I mean, look at him.
And I was too young to like Nirvana when they were around, so I boarded the Grohl train in the early Foo Fighters years. They were at the first concert I went to (Summersault 2000) and that was when I fully knew how I felt. I mean, someone hurled a water bottle at his face and he casually caught it mid-air and then took a sip. Can you comprehend how cool that looked?
In any case, does this post have a point? Not really. It just felt weird to write on here for so long and not mention his name. Oh, and also - if you're not in love with this man's voice after the acoustic version of Everlong, then you, my dear, are dead inside.

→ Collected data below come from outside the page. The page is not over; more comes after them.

DFT results

| Compound | Space group | Case | Functional | Remark | Result |
|---|---|---|---|---|---|
| vacuum-separated HfO<sub>2</sub> (100) slab containing 6 cation planes and constructed from the nonpolar orthorhombic structure (space group Pbcn) | - | indexed on a 4.9 × 5.7 × 5.2 Å cell, at +1.5% biaxial strain, bare | HSE06 on r²SCAN+rVV10 geometries | this method missed its lab check; the k-mesh can miss a band edge | depth of the bulk valence band maximum below the average of the two surface vacuum levels 8.86 eV |
| isolated Kr⁰–Te⁰ atom pair | - | lowest electronic state found, relative to the separate atoms | scalar-relativistic r²SCAN | not checked against measurements | energy relative to the separated atoms at R = 0.7 Å 948.0 eV; energy relative to the separated atoms at R = 0.8 Å 577.7 eV; energy relative to the separated atoms at R = 0.9 Å 361.4 eV; energy relative to the separated atoms at R = 1 Å 235.5 eV; energy relative to the separated atoms at R = 1.1 Å 158.7 eV; energy relative to the separated atoms at R = 1.2 Å 109.0 eV |
| Al3Ti | I4/mmm | (211) surface, outer planes as cut: Al/Al/Al/Ti at depths of 0.0/0.4/0.8/1.3 Å, axes: 3.8 × 3.8 × 8.6 Å | optB88-vdW//rev-vdW-DF2 | not checked against measurements | γ<sub>surf</sub> (at mid-range chemical potentials) 1.6 J/m² |
| β-Ga<sub>2</sub>O<sub>3</sub> | - | Ni incorporated on the Ga sublattice (Ni<sub>Ga</sub>), on the Ga site with 6 O neighbours at a mean 2.00 Å, net spin 1 μB at charge 0 and 2 μB at charge -1 | DD-r²SCAN | such barriers missed their lab check, and real ones can be far lower | classical thermal barrier for electron capture from the 1D configuration-coordinate model, starting charge state 0 0.96 eV; electron capture barrier from Marcus theory (initial charge state 0) 1.17 eV |
| amorphous InGaZnO4 (cooled at 3 K/ps) | - | O atom (bonded to 3 In and 1 Ga; 3.69 Å from the defect) at interstitial H (charge +1; as a hydroxyl; nearest metals Zn at 2.3 Å, Ga at 2.4 Å, In at 2.5 Å, In at 2.8 Å and Zn at 3.0 Å) | r2SCAN | such values missed their lab check; a learned potential made the glass; includes a lasting rearrangement of the glass; the sign means little, as η is near 1 | ¹⁷O quadrupole coupling constant (C_Q) -2.78 MHz; asymmetry parameter η of the electric field gradient tensor 0.92 |
| amorphous SiOCN with 11% H (modelled as Si40O40N18C10H14) | - | reaction Si-C + NH3 → Si-NH2 + H-C of one molecule with one Si-C bond, mean over 3 typical bonds | r²SCAN on r²SCAN+rVV10 geometries | the same calculation in r2SCAN+rVV10 missed its lab check on reaction energies; the glass is a bond-switching model | ΔE<sub>r</sub> with respect to the isolated gas molecule and the empty glass host (exothermic if < 0) 0.85 eV |
| Si dangling bond backed by two C and one N near the nitrided SiO<sub>2</sub>/4H-SiC(11-20) interface | - | 0.6 Å into the 4H-SiC from interface 1, total charge +1, reaction: Si-H + H on an anion → bare Si + H2 | r²SCAN + transition-state theory with a kT/h prefactor | one path at one site in one model; the same calculation in HSE06 missed its lab check | log10 of the ZPE-corrected forward rate constant in s⁻¹ at 125 °C -10.2; log10 of the ZPE-corrected forward rate constant in s⁻¹ at 400 °C -0.5; base-10 logarithm of the reverse rate constant (s⁻¹) including zero-point energy at 125 °C 8.5; base-10 logarithm of the reverse rate constant (s⁻¹) including zero-point energy at 400 °C 10.5 |
| Al<sub>5</sub>W | P6<sub>3</sub>22 | exchange of a host Al atom with a neighboring Al vacancy, 2.81 Å jump with fractional vector 0.33, 0.67, 0, from the 2b Al site to the 2d Al site | r²SCAN + a wind-force scattering model | this method missed its lab check; its sign is often wrong in transition metals | electron-wind coefficient K = Z*<sub>wind</sub> ρ for current along the jump (negative for a push along the electron flow) -37 μΩ·cm |
| Ni<sub>2</sub>In<sub>3</sub> | P-3m1 | r2SCAN structure | r²SCAN with spin–orbit coupling + Boltzmann transport with a constant mean free path | not checked against measurements | three-axis average of the transverse orbital MR at a field-mean free path product of 100 T nm 0.88 %; three-axis average of the transverse orbital MR at a field-mean free path product of 1000 T nm 29 %; longitudinal orbital magnetoresistance Δρ/ρ at Bℓ = 100 T nm, averaged over three axes 0.40 %; longitudinal orbital magnetoresistance Δρ/ρ at Bℓ = 1000 T nm, averaged over three axes 8.2 % |
| carbon-depositing step CCHO* → HCO* + C* on the (0001) face of ruthenium | - | - | rev-vdW-DF2 | - | length of the breaking C-C bond at the TS 1.95 angstrom; ν‡ (magnitude of the imaginary frequency, fixed slab) 311 cm^-1; net Bader charge of the adsorbate at the transition state -0.91 e; zero-point energy correction to the forward activation energy -0.04 eV |
| the gas-phase reaction WF6 + SiH(NH2)3 → WHF5 + SiF(NH2)3 | - | second reactant: a molecular model of a hydride on nitride; surface modeled: silicon nitride | r²SCAN-D4//ωB97X-D3(BJ) | not checked against measurements | molar reaction enthalpy Δ<sub>r</sub>H at T = 298 K 16.2 kJ mol⁻¹ |
| Ir | Fm-3m | substitutional Pd on the Ir site at the maximum of the generalized stacking fault energy (GSFE) curve for 1/6[11-2] slip on the (111) plane | RPBE on r²SCAN geometries | not checked against measurements | E<sub>seg</sub> at the site nearest the fault plane, negative for binding -0.199 eV |
| 4H-SiC(0001), with one OH on each top Si atom | - | band of the rock of CH3 bonded to Si (mixed with the antisymmetric Si-C stretch of CH3 bonded to Si; the 2nd highest in wavenumber of 3 such; 2 modes per cell) at the reacting site after the step O-H* + SiMe3(NMe2) → O-SiMe3* + HNMe2, 1.0 nm² cell | r²SCAN+rVV10 | an idealized termination; the product may have lower forms | relative weight of the specified vibration in the band 68 % |
| sulfur at the coincidence-lattice interface between the (111) face of Rh and the (0001) face of Ti | - | substituting on the most compressed Rh site, one solute atom per 1.00 nm², matched at 16:13 surface cells, rotated by 13.9°, Ti strained by 1.6% and 1.6% | r2SCAN | not checked against measurements; an idealized interface, with no sites tried inside the Ti; a lower, rearranged form isn't counted | energy of the segregated solute minus that of the solute on a substitutional site in bulk Rh -0.35 eV |
| amorphous In-Ga oxide (In:Ga = 1:1) | - | O atom (bonded to 4 In; 2.96 Å from the defect) at interstitial H (charge +1; as a hydroxyl; nearest metals In at 2.7 Å, In at 2.7 Å, In at 2.9 Å, Ga at 2.9 Å and In at 3.0 Å) | LAK on r²SCAN geometries | such values missed their lab check; a learned potential made the glass | ¹⁷O quadrupole coupling constant (C_Q) 1.23 MHz |
| gas-phase electron-impact dissociative ionization Pt(CO)<sub>2</sub>(PH<sub>3</sub>) + e⁻ → PH<sub>3</sub>⁺ + Pt(CO)<sub>2</sub> + 2e⁻ | - | - | r²SCAN-D4//ωB97X-D3(BJ) | not checked against measurements | thermochemical onset at 0 K 10.71 eV |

I don't get nuts when I see celebrities, but him and Martin Short are the only two people I think I would convulse at seeing in the flesh.
All right, that's all.
Sidenote: Happy Birthday to one of the best humans I know, my brother Gary. You're in my top three of people I couldn't live without and I hope you're aware of how much I sing your praises to everyone I know. (And also, you kind of introduced me to the magic of Dave Grohl, so I kind of am in debt to you forever for that.) Thank you for being everything that you are. I love you enough to temporarily give up my Perfect Strangers collection.